* **Instructions for the task**
Do these three statements agree with the excerpt on saving for retirement and a house? Reply yes or no to each, and quote the words of the excerpt that decide it.
(a) A good rule of thumb is to save 20% of your pretax income each year.
(b) A compound interest account pays interest on recurring contributions as well as on the initial deposit.
(c) In a 2022 survey, 74% of Americans placed a career above homeownership as the pinnacle of financial achievement.

* **Excerpt to read**
========

Identifying your future needs early will help you make better financial decisions down the road.

Think about the likely expenses you’ll have as a retiree. How much might you receive from Social Security? Will you have rent or mortgage payments? How much should you save for retirement to cover your estimated retirement budget?

You can build your monthly savings plan around your expected future needs. Comparing these needs to your current income will help you determine if these goals are realistic and if you need to find new income streams.

Depending on how far off you are from when you’re planning to retire, you’ll need to consider other factors that can impact your future financial needs, like inflation or cost of living wherever you plan to retire.

2. Start saving for retirement

After identifying your retirement needs, consider opening a retirement account. You can make small contributions to start saving for retirement early on, so now is a great time to begin. To further maximize your savings, consider using a compound interest account — which pays interest on your initial deposit, recurring contributions, and the interest you earned in the past.

You’ll get the most value with these accounts over time because you’ll earn interest on the money you deposit, plus past interest earnings.

A good rule of thumb is to save 15% of your pretax income each year (or as near as your budget allows toward that goal).

There are multiple options for where to invest your money. A couple of the most common include individual retirement arrangements (or IRAs) and 401(k)s. Participating in your employer’s retirement program can be beneficial, since they may include company contributions in addition to your salary.

3. Save for a house down payment

According to a 2022 survey, 74% of Americans view homeownership as the pinnacle of financial achievement over having children, a degree or a career.

Since real estate is normally an appreciating asset (meaning it earns value over time), purchasing a home instead of spending money on rent can be a great way to eliminate future expenses.

But remember that the money you’ll need to save for a down payment will depend on the cost of your desired home and type of mortgage you get. A down payment of at least 20% on a conventional loan can lower your interest rate and eliminate the need for private mortgage insurance.

========

* **Given information**

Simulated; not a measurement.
{"formula": "MgCd2Se2S", "space_group": "Cmc2_1", "property": "point defect", "of": {"defect": "F on Se's site"}, "method": {"name": "HSE06 supercell at one k-point, with the atoms held where r²SCAN+rVV10 left them after a search in PBEsol, and corrected for its size", "program": "VASP 6.6.1, with our DFT code for the band gap and the permittivities, and pydefect 0.10.1 for the correction"}, "notes": ["Charges from +1 to −1 were calculated, in a supercell of 48 atoms whose images lie 10.0 Å apart. There, at one mean-value k-point, away from Γ, VASP relaxed 13 defect structures with PBEsol, and then, with r²SCAN+rVV10, the best at each charge that the defect held. A relaxation stops, often at its first step in the second functional, once it is predicted to gain under 4 meV more in the first or 8 meV in the second, and that gain is counted. One that runs out of steps may have up to 50 meV left. The size correction (after Kumagai and Oba) uses a static permittivity of 8.1 to 8.7 by axis.", "Only the nearest neighbours are listed, so longer bonds may be left out.", "The remaining notes are on the crystal's structure and ground state.", "The gap in r²SCAN+rVV10 is typically 20 to 30% too narrow, by our tests."], "caution": "Some of these results are doubtful; see the notes after them.", "structure": {"cell": {"a": 12.679, "b": 7.286, "c": 6.844}, "sites": [["Mg", "4a", 0, 0.153, 0], ["Cd", "8b", 0.1608, 0.3266, 0.4818], ["Se", "8b", 0.1607, 0.327, 0.869], ["S", "4a", 0, 0.1538, 0.3571]], "relaxed_in": "r²SCAN+rVV10", "starting_structure": "a calculated one from the Alexandria database"}, "values": {"host_band_gap_eV": 2.46, "stable_charges": null, "transition_levels": [{"charges": "+1/-1", "above_valence_band_eV": null, "below_conduction_band_eV": null}]}, "ground_state": {"method": "r²SCAN+rVV10", "program": "our DFT code", "energy_above_hull_meV_per_atom": 42, "magnetic_order": "none"}, "notes_on_the_results": {"notes": ["VASP then ran HSE06 on two of the defect's structures and on the perfect cell, with the atoms held. Those are the states that were stable in r²SCAN or might become so, and the hybrid hasn't tested any other charge. The valence-band top is the perfect cell's highest level, moved by r²SCAN's step from its k-point to the true top, and the gap of 2.5 eV is HSE06's by our DFT code.", "As the Fermi level rises through the gap, the defect's charge seems to go from +1 to −1. (+1/−1) isn't settled: at a charge of 0, the search for a trapped electron found only one that has at most a quarter of its orbital on any one atom, and whose depth this method can't give. Such a carrier can still be a small polaron that one atom shares with its neighbours. By r²SCAN or r²SCAN+rVV10, with the self-interaction taken out, most that we examined had over two thirds of their orbital on seven atoms. Whatever that state's energy, the charges +1 and −1 cross 2.18 eV above the valence-band top and 0.28 eV below the conduction-band bottom, so the donor level is at least that deep. The charge of −1 may not be stable at all, since the state at a charge of 0 may lie lower.", "Counting from the valence-band top, the study from r²SCAN+rVV10's energies, in the same gap, has (+1/−1) unsettled at 1.95 eV.", "At a charge of +1, it has 1 Mg at 1.90 Å and 2 Cd at 2.47 to 2.83 Å, where Se had 1 Mg at 2.56 Å and 3 Cd at 2.64 Å (of which 1 Cd is now 4.03 Å away), and lies 0.6 Å off the site, and one Cd atom has moved 0.8 Å away from the defect's site. At a charge of −1, it has 1 Mg at 1.85 Å and 2 Cd at 2.52 Å, where Se had 1 Mg at 2.56 Å and 3 Cd at 2.64 Å (of which 1 Cd is now 3.22 Å away), and lies 1.2 Å off the site, and 3 Cd atoms have moved 0.7 to 0.8 Å towards the defect's site.", "HSE06 often makes so wide a gap too narrow, by a few tenths of an eV or, in the widest, by over 2 eV, so levels may lie further from one edge or both than is given, and one just inside the true gap may be missed."], "on_the_method": {"known_error": "Twenty donors' levels were 0.13 eV from measured ones on average, but the eight deeper than 0.1 eV were 0.3 off and the worst 1.2."}}, "run_times": {"this_property": ["Our DFT code, r²SCAN single point, 2 runs (12 atoms): 14 s (36 k-points) and 30 s (120 k-points) on 4 vCPUs (AMD EPYC).", "Our DFT code, r²SCAN single point with band energies, 2 runs (12 atoms, 36 k-points): 13 s (bands at 4 k-points) and 38 s (bands at 55 k-points) on 4 vCPUs (AMD EPYC).", "Our DFT code, HSE06 single point with band energies (12 atoms, 36 k-points, bands at 1 k-point): 86 s on 16 vCPUs (AMD EPYC).", "Our DFT code, r²SCAN single point with band energies (12 atoms, 64 k-points, bands at 4 k-points): 12 s on 4 vCPUs (AMD EPYC 9R45).", "Our DFT code, r²SCAN DFPT Γ-point phonons, permittivity and Born charges with their ground state (12 atoms, 60 k-points, 5×5×5 k-mesh for the density and further k-points of its own for the field's response): 7.2 min on 4 vCPUs (Intel Xeon 6975P-C).", "pydefect, finite-size charge corrections, 22 runs: 2 to 4 s each on 4 vCPUs (AMD EPYC), summing to 60 s.", "Its runs, timed or not, include those on the perfect crystal, and the semilocal search for the defect's structures."]}}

========

* **Task solution**
(a) No: "A good rule of thumb is to save 15% of your pretax income each year"
(b) Yes: "pays interest on your initial deposit, recurring contributions, and the interest you earned in the past"
(c) No: "74% of Americans view homeownership as the pinnacle of financial achievement over having children, a degree or a career"